Matt Koppenheffer at Motley Fool recently offered an entertaining look at the major trends we might expect next year in the investment banking industry. After a hammering in 2008-2009 and robust recovery in 2010, next year is shaping up as a transitional year, he says. Some trends we can look forward to include:
– China rising: equity capital raising in the whole Asia Pacific region (excluding Japan) was up 36% year over year, to a total of $184 billion. Compare that to the $144 billion raised in the Americas and $86 billion in Europe. Asian M&A still trails the West but is catching up fast.
Given the unique cultural complexities of the region, it’s no surprise that home-grown talent is getting snapped up for investment banking jobs in the region. Goldman Sachs and JPMorgan Chase top the list of big players in the Asia region.
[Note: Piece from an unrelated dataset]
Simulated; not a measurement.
{"formula": "Ti4VO8", "space_group": "P1", "property": "relaxed structure and formation energy", "method": {"name": "r²SCAN+U (U = 1.4 eV on Ti and 1 eV on V)", "program": "dft", "known_error": "On oxides and halides with a U in our tests, it missed measured formation enthalpies by 0.03 eV per atom and volumes by 1% on average. Its competing phases and elements may have used any of our builds. Put on one zero, their energies agreed within 0.13 meV per atom in nine of ten, but about one magnetic run in fifty ended in another state."}, "notes": ["A learned potential took the relaxation's first steps, and DFT finished it. No distortion of lower symmetry was looked for, except any that an order of spins or orbitals brings, so the crystal may be unstable against one.", "The hull is built from a list of measured and predicted phases of these elements, in the same method. Most of those were relaxed by a learned potential and then loosely by DFT, which in a few left the potential's cell as it was.", "The energies of the metals with a U, and of O₂, F₂ and Cl₂, each have a shift that is fitted to measured formation enthalpies.", "A label such as Ti1 counts that element's sites, in the structure's order.", "The formation energy is relative to Ti's fitted energy, V's fitted energy and O₂'s fitted energy.", "Its gap is called direct or indirect in the zone of the magnetic cell, which is twice as large as the crystal's primitive cell and folds its bands.", "In our tests on oxides, the gap in r²SCAN with a U missed measured ones by 0.5 eV on average, and was about as often too wide as too narrow.", "r²SCAN+U can choose the wrong magnetic order, or give one to a crystal that really has none.", "With a U, an order of the d orbitals can distort a crystal far more than it really does."], "caution": "Some of these results are doubtful; see the notes after them.", "values": {"formation_energy_eV_per_atom": -2.947, "energy_above_hull_meV_per_atom": 152, "band_gap_eV": 0.61, "gap_is_direct": false, "least_direct_gap_eV": 0.77, "density_g_per_cm3": 4.12, "volume_Å3_per_atom": 11.49, "magnetic_order": "antiferromagnetic", "kind_of_order_is_decided_in_this_method": true, "net_moment_μB_per_formula_unit": 0.0, "dimensions_of_bonding": 3, "is_polar": true, "nearest_neighbours_Å": {"Ti–O": 1.8, "V–O": 2.04}, "neighbours": {"Ti1 and Ti3": "6 O at 1.80 to 2.11 Å [TiO₆ octahedron, uneven bonds, angles 79 to 107°]", "Ti2 and Ti4": "6 O at 1.99 to 2.20 Å [TiO₆ octahedron, uneven bonds, angles 81 to 99°]", "V": "6 O at 2.04 to 2.07 Å [VO₆ octahedron, angles 80 to 100°]", "O1 and O7": "4 Ti at 1.96 to 2.16 Å", "O2 and O6": "2 Ti (1 at 1.80 to 1.81 and 1 at 2.11 Å) and 1 V at 2.07 Å", "O3, O4, O5 and O8": "3 Ti at 1.97 to 2.20 Å and 1 V at 2.04 to 2.06 Å"}, "shortest_distances_of_other_pairs_Å": {"Ti–V": 2.88, "Ti–Ti": 2.97}, "lowest_mixture_of_other_formulas": [{"formula": "Ti3O5", "space_group": "Cmc2_1", "share_of_atoms": 0.615, "formation_energy_eV_per_atom": -3.22, "structure_is_from": "our own calculations"}, {"formula": "TiVO3", "space_group": "R-3", "share_of_atoms": 0.385, "formation_energy_eV_per_atom": -2.905, "structure_is_from": "the Materials Project"}], "energy_above_that_mixture_meV_per_atom": 152}, "structure": {"cell": {"a": 5.871, "b": 5.909, "c": 5.96, "alpha": 119.55, "beta": 118.81, "gamma": 90.3}, "sites": [["Ti", "1a", 0, 0, 0], ["Ti", "1a", 0.0239, 0.5285, 0.4903], ["Ti", "1a", 0.0529, 0.4919, 0.9843], ["Ti", "1a", 0.527, 0.0202, 0.4913], ["V", "1a", 0.5267, 0.508, 0.4905], ["O", "1a", 0.2498, 0.7675, 0.9913], ["O", "1a", 0.2534, 0.265, 0.0119], ["O", "1a", 0.2572, 0.7302, 0.4489], ["O", "1a", 0.2639, 0.2435, 0.4523], ["O", "1a", 0.7811, 0.7896, 0.5353], ["O", "1a", 0.798, 0.7412, 0.9685], ["O", "1a", 0.801, 0.2665, 0.9911], ["O", "1a", 0.8027, 0.296, 0.5287]], "relaxed_in": "r²SCAN+U (U = 1.4 eV on Ti and 1 eV on V)", "before_relaxation": {"source": "a calculated one from the Alexandria database", "space_group": "C2/m", "cell": {"a": 10.073, "b": 5.937, "c": 5.842, "beta": 124.1}, "sites": [["Ti", "2a", 0, 0, 0], ["Ti", "2d", 0, 0.5, 0.5], ["Ti", "4e", 0.25, 0.25, 0], ["V", "2c", 0, 0, 0.5], ["O", "4i", 0.2382, 0, 0.7727], ["O", "4i", 0.2494, 0, 0.2394], ["O", "8j", 0.0056, 0.2459, 0.7509]]}}, "notes_on_the_results": {"notes": ["The crystal's relaxation began in space group C2/m with 13 atoms in the primitive cell, and didn't keep that symmetry.", "Through their 6 O, Ti1 and Ti3 each share edges with 6 Ti and 2 V. Through their 6 O, Ti2 and Ti4 each share edges with 4 Ti and 2 V, and corners with 6 Ti (Ti–O–Ti 168 to 172°). Through its 6 O, V shares edges with 8 Ti.", "The Ti₃O₅ in the mixture lies 24 meV per atom below a measured form, which is in space group C2/m (COD 2310725).", "No other structure of this formula was found to lie lower.", "Occupations of the d shells' natural orbitals, out of 1 for each spin, with U = 1.4 eV on Ti and 1 eV on V: Ti2, majority 0.92, 0.23, 0.19, 0.17, 0.13 and minority 0.21, 0.17, 0.13, 0.11, 0.07; Ti4, majority 0.90, 0.26, 0.22, 0.17, 0.11 and minority 0.20, 0.17, 0.11, 0.10, 0.07; Ti1, majority 0.31, 0.28, 0.20 × 2, 0.17 and minority 0.31, 0.28, 0.19, 0.17, 0.16; Ti3, majority 0.31, 0.28, 0.21, 0.20, 0.18 and minority 0.31, 0.28, 0.19, 0.18, 0.15. Other sites are left out.", "The electrons with a U may settle in several states, and this is the lowest that a search found in this cell. The orbitals with a U have less symmetry than the starting structure, and the atoms were free to follow."]}, "run_times": {"relaxation_and_ground_state": ["The learned potential PET-OMat, first guess at the structure, which DFT may not use (13 atoms): 8 s on 4 vCPUs (AMD EPYC).", "r²SCAN+U single point, 7 runs (13 atoms): from 10 s (4×4×4 k-mesh, spin-polarised) to 43 s (576 k-points, spin-polarised) on 4 vCPUs, summing to 2.7 min.", "r²SCAN+U single point, 63 runs (spin-polarised): from 8 s (13 atoms, 200 k-points, light settings) to 1.7 min (26 atoms, 150 k-points) on 16 vCPUs, summing to 36 min.", "r²SCAN+U search for the lowest filling of the orbitals, 3 runs (spin-polarised, light settings): from 40 s (26 atoms, 8 k-points) to 3.3 min (13 atoms, 16 k-points) on 4 vCPUs, summing to 5.3 min.", "r²SCAN+U relaxation, 9 runs (spin-polarised): from 33 s (13 atoms, 288 k-points, 2 steps) to 2.3 min (26 atoms, 64 k-points, 11 steps) on 16 vCPUs (AMD EPYC), summing to 11 min.", "r²SCAN+U single point with band energies, 2 runs (26 atoms, 150 k-points, spin-polarised): 56 s (bands at 44 k-points) and 2.7 min (bands at 243 k-points) on 16 vCPUs (AMD EPYC).", "Together these used 14 vCPU-hours."]}}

– Shifting profit centers: As Koppenheffer points out, “when one door closes, another opens.” Investment bankers are quick to look for new revenue sources when markets dry up or government regulations put the squeeze on profits. Traditional investment banking, such as raising equity capital and M&A advisory, will continue to make a contribution to the bottom line, but a relatively small one. However, the big money-maker for investment banks, trading activity, both for a bank’s own accounts as well as for clients, is poised for the biggest change.
Regulatory changes are forcing banks to scale back considerably in this activity, which will have a major impact on the bottom line. To fill the gap, many banks are turning to wealth management. Bloomberg reported that major banks such as JPMorgan, Deutsche Bank and Citigroup are snapping up bankers to cater to high-net-worth individuals. It’s a fee-based, less risky approach to padding their profits.
However, Koppenheffer says it could just be a temporary lull. Investment bankers excel at coming up with new and complex schemes for bringing in big profits. The industry is definitely in a state of flux. We could be just months away from the “next big thing.”